Monday, December 31, 2012

ENTREPRENEUR/STARTUP SPECIAL.... Starship Enterprise ..Customer Engagement



STARTUP SPECIAL Starship Enterprise 

Powering Customer Engagement 

Firm has unique platform that does not require customers to fill up forms or carry membership cards

When Aneesh Reddy, Krishna Mehra and Ajay Modani—all alumni on IITKharagpur—quit their jobs to set up Capillary Technologies in 2008, they did so without any concrete business plan. “We were young and had no major responsibilities. So, it was the right time to take the risk,” says Reddy, now the CEO of Capillary, who was earlier with ITC. Mehra was at Microsoft Research and Modani at Danieli India when they took their entrepreneurial plunge.
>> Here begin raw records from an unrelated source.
First-principles data

Calculations on orthorhombic-I O₂Zr (No. 61) (+1.6% (001) biaxial strain, out-of-plane dimension fixed) with r2SCANh yield a calculated electronic band gap of 4.97 eV. In experiments on unstrained O2Zr (phase not stated), the band gap is 5.8 eV (indirect).
Calculations on Co3CuAg4 (P3m1) with rVV10 yield a net magnetization of 0.62 μ_B/atom.
With rev-vdW-DF2, we obtain for C₅N₄ (No. 161) a mean atomic volume of 14.0 Å3/atom.
Calculations on GeIr₂LaSi (No. 107) with GGA-PBEsol yield a C33 of 216.8 GPa, a C44 of 104.6 GPa, a VRH Poisson's ratio of 0.238, a speed of sound (longitudinal, polycrystalline) of 4.959 km/s, a transverse sound velocity v_t of the polycrystalline aggregate of 2.909 km/s and a Θ_D (elastic) of 368.1 K.
Calculations on CuO₃Sr₂ (No. 71) (+3% (100) biaxial strain, out-of-plane dimension fixed) with BEEF-vdW yield a DOS within ~0.2 eV of E_F of 0.139 states/eV per atom, an E_strain of 19.47 meV per atom and an average of the two in-plane principal stresses (tension taken as positive) of 6.551 GPa.
Calculations on CuAs2O6 (P-1) (-1.6% uniaxial strain along [010]) with rev-vdW-DF2 yield a mean atomic volume of 13.8 Å3/atom.
With r2SCAN+D3(BJ), we obtain for C₄H₅F₂NO₂ (No. 14) (under 3 GPa pressure) an a of 8.868 angstrom, a unit-cell edge length b of 4.912 angstrom, a c of 10.10 angstrom, a mass per unit volume of 2.078 g cm⁻³, an average nearest-neighbor distance of 1.176 angstrom and a shortest C–neighbor distance in the first coordination shell of 1.082 angstrom. In the lab, C4H5F2NO2 (P21/c) shows a = 9.27, b = 5.338, c = 10.816 Å (single crystal, 293 K, single-crystal X-ray diffraction, on the paper's own axes).
With SevenNet-0 (machine-learned potential), we obtain for CoMn₇ (No. 166) a mean atomic volume of 11.0 Å3/atom.
Calculations on Cl₃Np (No. 176) (under uniaxial strain of +1.5% in the [0001] direction) with r²SCAN yield a mean atomic volume of 25.7 Å3/atom. When unstrained Cl3Np (P63/m) is measured, the volume is 25.36 Å³/atom (diffraction).
With PET-OMat-S (machine-learned potential), we obtain for Hg₅Mg₂Se₂Te₅ (No. 160) a G_H of 14.24 GPa, a modulus of elasticity (Hill average) of 37.61 GPa, a C11 of 58.78 GPa, a C12 of 24.81 GPa, a C13 of 22.31 GPa and a C33 of 57.97 GPa.
With rVV10, we obtain for C₁₀H₁₀Cl₆IN₂P (No. 12) (remark: without LO-TO splitting) a highest optical phonon frequency at Γ of 3137 cm^-1.
Calculations on C₆H₁₂N₃OP (No. 160) with HSE12s yield a calculated electronic band gap of 5.61 eV.
With GGA-PBEsol, we obtain for RhSn₂ (No. 64) (biaxial ε_∥ = -1%, (010) plane) a mean atomic volume of 20.0 Å3/atom. In experiments on unstrained RhSn2 (I4/mcm), the volume is 19.37 Å³/atom (diffraction).
With r²SCAN, we obtain for Au2CuSn (Fm-3m) an a of 6.572 angstrom, a mass per unit volume of 13.48 g cm⁻³, an average nearest-neighbor distance of 2.846 angstrom, a shortest Cu–neighbor distance in the first coordination shell of 2.846 angstrom and a first-shell Cu bond distance (max.) of 2.846 angstrom.
With WC, we obtain for IrLa₃Ni₂Pb₃ (No. 189) a DOS within ~0.2 eV of E_F of 0.514 states/eV per atom.
Calculations on AgCNO (No. 6) with r²SCAN (remark: doubtful: it includes the strain energy of another functional's geometry) yield a ΔE vs. Cmcm order of 54.29 meV per atom.
With GGA-PBEsol, we obtain for ClCoHO (No. 186) (↑↓↑↓ spin order) a largest on-site spin moment of 2.547 Bohr magnetons and a ΔE with respect to the parallel-spin start of -7.554 meV per Co atom.
With GGA-PBEsol, we obtain for Pb2SnHg2Te5 (R3m) a DOS within ~0.2 eV of E_F of 0.230 states/eV per atom.
Calculations on In₃LiSb₂Te₂ (No. 115) with HSE06 yield a calculated electronic band gap of 0.96 eV.
Calculations on La2CoPtC (P4/mmm) with r²SCAN yield a C33 of 309.1 GPa, a C44 of 15.04 GPa, a VRH Poisson's ratio of 0.347, a speed of sound (longitudinal, polycrystalline) of 4.223 km/s, a transverse sound velocity v_t of the polycrystalline aggregate of 2.046 km/s and a Θ_D (elastic) of 251.3 K.
Calculations on Ag2HgSiSe4 (Pmn21) with r²SCAN yield an electron effective mass of 0.09 m_0.
Calculations on NaAgTa2N4 (P1) with GGA-PBEsol (remark: doubtful: it relaxed to a cell whose proportions differ from the given one's by over 8%) yield an electron effective mass of 0.54 m_0.
With HSE06, we obtain for tetragonal BaO₃Ti (under uniaxial strain of +1.2% in the [110] direction) a calculated lowest direct bandgap of 3.418 eV. Experiment gives unstrained BaO3Ti (tetragonal, P4mm) a smallest direct gap of 3.13 eV (single crystal, 298 K, from k^2 extrapolation, optical absorption edge).
With LDA, we obtain for CrCs₂H₆Li (No. 164) a net magnetization of 0.30 μ_B/atom.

DFT results

Q: What does DFT-r2SCAN give for Cs2NaCuF6 (space group Fm-3m)?
A: The electron occupation of the 5p subshell per cesium atom is 5.9, the VBM-referenced center of mass of the occupied Cs 5p partial DOS is -4.22 eV, the electron occupation of the 3d subshell per copper atom is 8.7, the VBM-referenced center of mass of the occupied Cu 3d partial DOS is -2.97 eV, the electron occupation of the 2p subshell per fluorine atom is 5.7 and the VBM-referenced center of mass of the occupied F 2p partial DOS is -1.38 eV.

Q: What does r2SCAN+rVV10 give for PuI₄O₁₂ (space group P4₂/n, no. 86)?
A: The electron occupation of the 6d subshell per plutonium atom is 1.3, the VBM-referenced center of mass of the occupied Pu 6d partial DOS is -4.45 eV, the electron occupation of the 5f subshell per plutonium atom is 4.7, the VBM-referenced center of mass of the occupied Pu 5f partial DOS is -0.97 eV, the electron occupation of the 5p subshell per iodine atom is 2.2 and the VBM-referenced center of mass of the occupied I 5p partial DOS is -5.55 eV.

Task: estimate the DFT-r2SCAN result for SnGa₄Pd₃La₂ (space group P-4m2, no. 115).
Answer: electron occupation of the 5p subshell per tin atom 2.6 and band center ε_5p − EF of occupied Sn states -3.59 eV

Task: estimate the DFT-r2SCAN result for Ga₃Y₂Si (space group Pmm2, no. 25).
Answer: electron occupation of the 3p subshell per silicon atom 2.9 and band center ε_3p − EF of occupied Si states -3.65 eV

Task: estimate the DFT-r2SCAN result for CaIrGe2Si (space group I4mm).
Answer: electron occupation of the 5d subshell per iridium atom 8.2, band center ε_5d − EF of occupied Ir states -3.28 eV, electron occupation of the 4s subshell per germanium atom 1.5, band center ε_4s − EF of occupied Ge states -8.57 eV, electron occupation of the 4p subshell per germanium atom 2.8 and band center ε_4p − EF of occupied Ge states -3.74 eV

Q: What does DFT-r2SCAN give for Sn₂PtRh₃ (space group Pmc2₁, no. 26)?
A: The electron occupation of the 4d subshell per rhodium atom is 8.5, the band center ε_4d − EF of occupied Rh states is -2.36 eV, the electron occupation of the 5d subshell per platinum atom is 9.1, the band center ε_5d − EF of occupied Pt states is -3.43 eV, the electron occupation of the 5s subshell per tin atom is 1.3 and the band center ε_5s − EF of occupied Sn states is -8.54 eV.

Q: What does DFT-r2SCAN give for Al₃Pd₄ScLa₂ (space group P-4m2, no. 115)?
A: The electron occupation of the 5d subshell per lanthanum atom is 2.1, the band center ε_5d − EF of occupied La states is -2.16 eV, the electron occupation of the 4f subshell per lanthanum atom is 0.1, the band center ε_4f − EF of occupied La states is -1.92 eV, the electron occupation of the 3d subshell per scandium atom is 1.7 and the band center ε_3d − EF of occupied Sc states is -2.02 eV.

Task: estimate the DFT-r2SCAN result for Ga₄Mg₄La₅ (space group I4/m, no. 87).
Answer: electron occupation of the 5d subshell per lanthanum atom 2.2, band center ε_5d − EF of occupied La states -1.39 eV, electron occupation of the 4f subshell per lanthanum atom 0.1, band center ε_4f − EF of occupied La states -0.88 eV, electron occupation of the 4s subshell per gallium atom 1.3 and band center ε_4s − EF of occupied Ga states -6.02 eV

Task: estimate the DFT-r2SCAN result for InRhLa₄Ge₄ (space group C2/m, no. 12).
Answer: electron occupation of the 5s subshell per indium atom 1.2, band center ε_5s − EF of occupied In states -5.36 eV, electron occupation of the 5p subshell per indium atom 1.9, band center ε_5p − EF of occupied In states -2.26 eV, electron occupation of the 4s subshell per germanium atom 1.3 and band center ε_4s − EF of occupied Ge states -8.41 eV

Q: What does DFT-r2SCAN give for SnB₂O₃F₂ (space group P31m, no. 157)?
A: The electron occupation of the 2p subshell per oxygen atom is 4.9, the VBM-referenced center of mass of the occupied O 2p partial DOS is -4.21 eV, the electron occupation of the 2p subshell per fluorine atom is 5.5 and the VBM-referenced center of mass of the occupied F 2p partial DOS is -4.59 eV.

Q: What does r2SCAN+rVV10 give for BaSr2GeO (space group P4/mmm)?
A: The electron occupation of the 2p subshell per oxygen atom is 5.4 and the band center ε_2p − EF of occupied O states is -4.57 eV.

Task: estimate the DFT-r2SCAN result for Bi₄TlF₁₃ (space group I-4, no. 82).
Answer: electron occupation of the 6s subshell per thallium atom 1.9, VBM-referenced center of mass of the occupied Tl 6s partial DOS -1.25 eV, electron occupation of the 6p subshell per thallium atom 0.4, VBM-referenced center of mass of the occupied Tl 6p partial DOS -3.40 eV, electron occupation of the 6s subshell per bismuth atom 1.9 and VBM-referenced center of mass of the occupied Bi 6s partial DOS -7.64 eV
First-principles data

We ran PET-OMat-S (machine-learned potential) on Cu$_{6}$SnWSe$_{4}$S$_{4}$ (Imm2, #44) (biaxially strained by +1.6% in the (010) plane) and found that its average volume per atom is 21.9 Å3/atom.
When spinel MgV$_{2}$O$_{4}$ (Fd-3m, #227) (uniaxial strain ε = +1.6% along [001]) is calculated with r2SCAN+rVV10 (remark: not the ground state), the average volume per atom is 10.5 Å3/atom. Experiment gives unstrained MgV2O4 (Fd-3m) a volume of 10.66 Å³/atom (diffraction).
When Sc3CuO6 (P-1) (+3% biaxial strain in the (010) plane) is calculated with DD-r2SCANH, the calculated energy gap is 2.10 eV.
We ran rev-vdW-DF2 on SrLi2GeS2Se2 (C2) (-2% biaxial strain in the (001) plane) and found that its average volume per atom is 22.1 Å3/atom.
When LiAgGa$_{2}$S$_{4}$ (I-4, #82) is calculated with PBEsol+D3(BJ) (remark: doubtful: it includes the strain energy of another functional's geometry), the formation energy is -0.85 eV atom⁻¹.
We ran DFT (PBEsol) on Ag$_{2}$SiTe$_{3}$ (Cmc2$_{1}$, #36) and found that its hole effective mass (harmonic mean over directions) is 0.461 m_0, its isotropic shear modulus μ (Hill approximation) is 15.58 GPa, its E$_{Hill}$ is 42.29 GPa, its ν (Hill average) is 0.357 and its longitudinal acoustic velocity (polycrystalline average) is 3.449 km s⁻¹.
We ran rVV10 on cadmium sulphide (C2, #5) and found that its average volume per atom is 22.5 Å3/atom. Measurements on CdS (F-43m) find a volume of 24.81 Å³/atom (diffraction).
We ran DFT (PBEsol) on ZnGaAlO$_{4}$ (I-4, #82) and found that its average volume per atom is 12.4 Å3/atom.
When TiIrRuAl$_{6}$ (P4mm, #99) is calculated with DFT (PBEsol), the lowest optical phonon frequency at Γ (imaginary shown as negative) is 92.79 1/cm.
When Pd$_{5}$Sn$_{7}$ (I4mm, #107) (uniaxial strain ε = -3% along [100]) is calculated with DFT (r2SCAN), the lattice parameter c is 6.692 Å, the density ρ is 9.018 g/cm^3, the mean NN distance is 2.672 Å, the minimum distance from Pd to its nearest neighbors is 2.564 Å, the d$_{max}$ from Pd to its first coordination shell is 3.202 Å and the mean lateral strain ε$_{lat}$ is 1.143 %.
We ran hybrid DFT (HSE06) on InSb$_{2}$O$_{4}$Br (P4/mmm, #123) and found that its incompressibility is 83 GPa.
We ran DFT (r2SCAN) on YScAlN$_{3}$ (P3m1, #156) and found that its average volume per atom is 11.4 Å3/atom.
When AlB3PAs3 (Pm) is calculated with DFT (LDA), the DOS near E$_{F}$ (about ±0.2 eV) is 0.027 states/eV per atom.
When LiYPdSn (F-43m) is calculated with DFT (PBEsol), the average volume per atom is 18.4 Å3/atom.
We ran HSE12s+SOC on Ti$_{2}$NbSi$_{2}$ (P4/mbm, #127) (uniaxial strain ε = +3% along [110]) and found that its DOS near E$_{F}$ (about ±0.2 eV) is 0.357 states/eV per atom, its total energy per atom referenced to zero strain is 12.12 meV per atom and its uniaxial stress (tension positive) is 8.447 GPa.
When Cu$_{2}$HgSiS$_{4}$ (Pc, #7) (+1.5% [001]/[010] shear strain) is calculated with DFT (r2SCAN), the lowest optical phonon frequency at Γ (imaginary shown as negative) is 38.44 1/cm.
When ScGa4AlAs6 (P3m1) is calculated with AM05, the calculated energy gap is 0.74 eV.
We ran DFT (PBEsol) on Ga$_{2}$STe$_{2}$ (Imm2, #44) and found that its isotropic shear modulus μ (Hill approximation) is 18.19 GPa, its E$_{Hill}$ is 44.50 GPa, its ν (Hill average) is 0.223, its longitudinal acoustic velocity (polycrystalline average) is 3.171 km s⁻¹ and its transverse wave speed c$_{T}$ in a polycrystalline solid is 1.892 km s⁻¹.
When Al$_{2}$Se$_{5}$ (I4/m, #87) (biaxially strained by -1% in the (001) plane) is calculated with r2SCAN+D3(BJ)-ATM (remark: without LO-TO splitting), the highest phonon wavenumber at q = 0 (without LO–TO splitting) is 417 1/cm.
When MgZnHgCl$_{6}$ (Cm, #8) is calculated with LDA (VWN) (remark: doubtful: it includes the strain energy of another functional's geometry), the E$_{mix}$ (ref. MgHg$_{2}$Cl$_{6}$ and MgZn$_{2}$Cl$_{6}$, both C2/m) is 7.589 meV per atom.
When RhPt4Al5 (P4/mmm) is calculated with DFT (r2SCAN), the DOS near E$_{F}$ (about ±0.2 eV) is 0.375 states/eV per atom.
When ordered Ba$_{0.8}$Ca$_{0.2}$Te (R-3m, #166) is calculated with optB88-vdW, the single-crystal elastic constant C13 is 25.47 GPa, the single-crystal elastic constant C33 is 54.07 GPa, the single-crystal elastic constant C44 is 28.91 GPa, the ν (Hill average) is 0.254, the longitudinal acoustic velocity (polycrystalline average) is 3.531 km s⁻¹ and the transverse wave speed c$_{T}$ in a polycrystalline solid is 2.028 km s⁻¹.
We ran DFT (PBEsol) on ScAgAl (P-6m2, #187) and found that its DOS near E$_{F}$ (about ±0.2 eV) is 0.780 states/eV per atom, its ⟨v$_{F}$⟩ is 4.099 10⁵ m/s, its isotropic shear modulus μ (Hill approximation) is 52.02 GPa, its E$_{Hill}$ is 131.4 GPa, its single-crystal elastic constant C11 is 189.7 GPa and its single-crystal elastic constant C12 is 69.09 GPa.
When Ti$_{4}$GaGeN$_{2}$ (P-6m2, #187) is calculated with DFT (PBEsol), the DOS near E$_{F}$ (about ±0.2 eV) is 0.462 states/eV per atom, the isotropic shear modulus μ (Hill approximation) is 105.8 GPa, the E$_{Hill}$ is 264.9 GPa, the single-crystal elastic constant C11 is 294.3 GPa, the single-crystal elastic constant C12 is 111.4 GPa and the single-crystal elastic constant C13 is 120.4 GPa.
We ran r2SCAN+D4 on Bi$_{3}$O$_{4}$Cl (P4/mmm, #123) and found that its formation energy is -1.40 eV atom⁻¹.
We ran PET-OMat-S (machine-learned potential) on Li$_{2}$GaBS$_{4}$ (I-4, #82) (remark: without LO-TO splitting) and found that its highest phonon wavenumber at q = 0 (without LO–TO splitting) is 616 1/cm.
We ran DFT (r2SCAN) on CdAlSbS (R3m, #160) and found that its electron effective mass is 0.16 m_0.
When CsNdO2 (R-3m) (at 4 GPa) is calculated with hybrid DFT (HSE06), the average volume per atom is 19.0 Å3/atom. As measured, CsNdO2 (P63/mmc) at ambient pressure has a volume of 20.03 Å³/atom (diffraction).
We ran DFT (PBEsol) on InAl$_{5}$As$_{3}$Sb$_{3}$ (P3m1, #156) (biaxially strained by -1.5% in the (11-20) plane) and found that its lowest optical phonon frequency at Γ (imaginary shown as negative) is 31.14 1/cm.
When Li$_{2}$ZnGeSe$_{4}$ (I-42m, #121) is calculated with DFT (PBEsol), the formation energy is -0.74 eV atom⁻¹.
When CsZnTlF4 (I4mm) is calculated with DFT (PBEsol), the calculated energy gap is 4.01 eV.
When chalcopyrite zinc tin arsenide (uniaxial strain ε = -1.6% along [001]) is calculated with vdW-DF2, the average volume per atom is 28.7 Å3/atom. In the lab, unstrained ZnSnAs2 (I-42d) shows a volume of 25.04 Å³/atom (diffraction).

First-principles data

formula	case	theory	remark	result
amorphous InGaZnO<sub>4</sub> (a-InGaZnO<sub>4</sub>)	In atom (bonded to 5 O at 2.04 to 2.17 Å), defect-free, quenched sample 1	LAK on r2SCAN geometries	such values missed their lab check, which had only other elements; a learned potential made the glass	quadrupole coupling C_Q of ¹¹⁵In -159 MHz
calcium–iodine neutral-atom pair in isolation	lowest electronic state found, relative to the separate atoms	scalar-relativistic LDA	not checked against measurements	interaction energy (1.2 Å apart) 85.73 eV; interaction energy (1.3 Å apart) 59.13 eV; interaction energy (1.4 Å apart) 41.34 eV; interaction energy (1.5 Å apart) 28.61 eV; interaction energy (1.6 Å apart) 19.48 eV; interaction energy (1.8 Å apart) 7.879 eV
decomposition of chemisorbed or physisorbed CH<sub>3</sub>N to surface-bound CH<sub>2</sub>N and H on N/Ti-terminated TiN(100)	-	rev-vdW-DF2	not checked against measurements	reaction energy (each species adsorbed separately) 0.76 eV
the gas-phase reaction BH2I → BHI + H	-	ωB97M-V//PBE0-D3(BJ)	not checked against measurements	bond dissociation enthalpy at 298 K 439.0 kJ/mol; Gibbs energy of reaction at 298 K and 1 bar 403 kJ/mol; Gibbs energy of reaction at 500 K and 1 bar 378 kJ/mol; Gibbs energy of reaction at 700 K and 1 bar 352 kJ/mol
MoH<sub>2</sub>(ads) → MoH(ads) + H(ads) on hexagonal MoSi<sub>2</sub>(10-11) (Si termination)	-	rev-vdW-DF2	this method missed its lab check; the surface itself rearranges; an adsorbed atom has sunk below the surface; the barrier may be far too high, as the path may not begin at the reactant's lowest pose	activation barrier from the adsorbed reactant 0.40 eV
gaseous CF3	name: trifluoromethyl radical	ωB97M-V//ωB97X-D3(BJ)	not checked against measurements	vertical ionization energy 10.96 eV; vertical electron affinity 0.56 eV; anion vertical detachment energy 3.05 eV
(Zr_MoV_Te) pair in suspended monolayer 2H-MoTe<sub>2</sub>	-	r2SCAN+rVV10 with spin–orbit coupling	such values missed their lab check	transition level above valence band (-1/-2) 1.02 eV; transition level below conduction band (-1/-2) 0.02 eV; transition level relative to the vacuum level (-1/-2) -3.93 eV
a-InGaZnO (In:Ga:Zn = 1:3:6)	Ga atom (neighbours O at 1.83, 1.88 and 1.88 Å; H at 1.59 Å; nearest metal Zn at 3.05 Å; 1.59 Å from the defect) at an O vacancy holding one H (charge +1; as H on metal; the missing O was bonded to 2 Ga and 2 Zn; nearest metals Ga at 1.8 Å, Ga at 2.3 Å, Zn at 2.3 Å, Zn at 2.5 Å and Zn at 3.2 Å)	DFT-r2SCAN	not checked against measurements; a learned potential made the glass; without the cell's charged background, about 0.2 eV higher per unit of positive charge; with the core hole its sign may differ	initial-state Ga 1s binding-energy shift (relative to its element's mean in the defect-free film) 0.08 eV; initial-state Ga 1s binding-energy shift (relative to the same atom without the defect) -0.13 eV
gaseous AlHPh⁻	singlet, anion of: hydrido(phenyl)aluminium	ωB97X-D3(BJ)	-	zero-point energy 2.593 eV
c-Si	Au interstitial defect, net spin 1 μB at charge 0 and 0 μB at charge -1, in a metastable form at charge 0	HISS	one charge is never the lowest (negative U); from an extrapolated curve; such values missed their lab check	relaxation energy (charge -1, from the geometry of charge 0) 0.72 eV
beryllium–krypton neutral-atom pair in isolation	lowest electronic state found, relative to the separate atoms	scalar-relativistic r2SCAN	not checked against measurements	interaction energy (0.1 Å apart) 10007.9 eV; interaction energy (0.125 Å apart) 6931.1 eV; interaction energy (0.15 Å apart) 5010.4 eV; interaction energy (0.2 Å apart) 2873.9 eV; interaction energy (0.25 Å apart) 1825.3 eV; interaction energy (0.3 Å apart) 1253.6 eV
intermediate in the aqueous oxidation of the Si-Si bond of SiH2(SiH3)-SiH3 (a cluster model of silicon) by HO2⁻	3 further explicit waters, etchant at 1 mol/L, multistep oxidation; at this point: with the bond whole	B3LYP-D4/C-PCM	-	Si-Si distance (bond to the leaving group) 2.366 Å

Their gamble has more than paid off, what with the Bangalore-based customer engagement solutions venture—which Capillary ultimately morphed into—having raised $15.5 million (about 85 crore now) in a first round of venture funding in September.
The friends had initially experimented with a few ideas. “Mobile and retail were booming and so we thought of focusing on these sectors,” says Reddy. They first created a traffic management solution for the Kolkata Police but dropped the idea when they realised there was not much revenue potential in the solution.
They then came up with a deal aggregation site. But the team quickly realised that in a post-Lehman world, retailers were more worried about getting customers into stores. “We asked retailers what they needed, what problem of theirs we could address. They all wanted some way of getting customers back in stores,” says 28-yearold Reddy. Armed with a 15 lakh soft loan from their alma mater’s entrepreneurial cell, they went about building a customer engagement platform that did not require customers to fill up forms or carry a membership card.
The customer information is captured incrementally at the billing counter each time he or she shops and the customer’s mobile number is his or her unique identification number.
The database is stored on the cloud and stores can choose to manage their own database or outsource the management to Capillary.
Like other Software as a Service (SaaS) models, the startup also charges a monthly fee of $100 to $500 per store per month. The product was launched in March 2009 and the company acquired its first five customers, including Indus-League Clothing, Indian Terrain, Numero Uno and Madura Fashion & Lifestyle’s People brand, soon after.
Capillary now provides clients analytics based on the data they gather, including details like shopping trends, customer preferences and profiling. Retailers can also run campaigns like sending out offers to a select group of customers through the platform.
Reddy says their most revolutionary product is the instant cross-selling engine, where a customer gets a discount on a product within a store as he is billing other products. “We have seen conversion rates of up to 30%,” says Reddy. The company now has 140 clients, including some big brands like Raymond, Pizza Hut, Puma, United Colors of Benetton, Peter England and Nike.
“When they came to us around three years ago their idea of no form-filling and no membership cards were revolutionary,” says Mrinmoy Mukherjee, director of marketing at Raymond. Mukherjee says their premium memberships have grown six times since they got onto Capillary’s platform. “Around 70% of our sales come from these members.”
In 2009, the company was placed second globally at QPrize, Qualcomm Ventures’ seed fund competition. This fetched them $10,000. In December that year, a handful of angel investors, including former chief executive of Cafe Coffee Day Naresh Malhotra, put in around $500,000 and in January 2011 a further set of angel investors, including Google India’s Managing Director Rajan Anandan, pumped in $1 million. It was following this round of angel investment that the company went international. “Our strategy was simple. We approached our India clients that had international presence,” says Reddy. The company now has clients in 16 countries across Europe, Middle East and South East Asia.
With the $15.5 million venture funding from Sequoia Capital, Norwest Venture Partners and Qualcomm Ventures this year, Reddy says they intend to expand their reach. The company, which is targeting around $7 million in revenue in the current financial year, services 10,000 stores. “We offer a strong value proposition to our clients. There is no reason why we cannot reach 500,000 stores soon,” he says.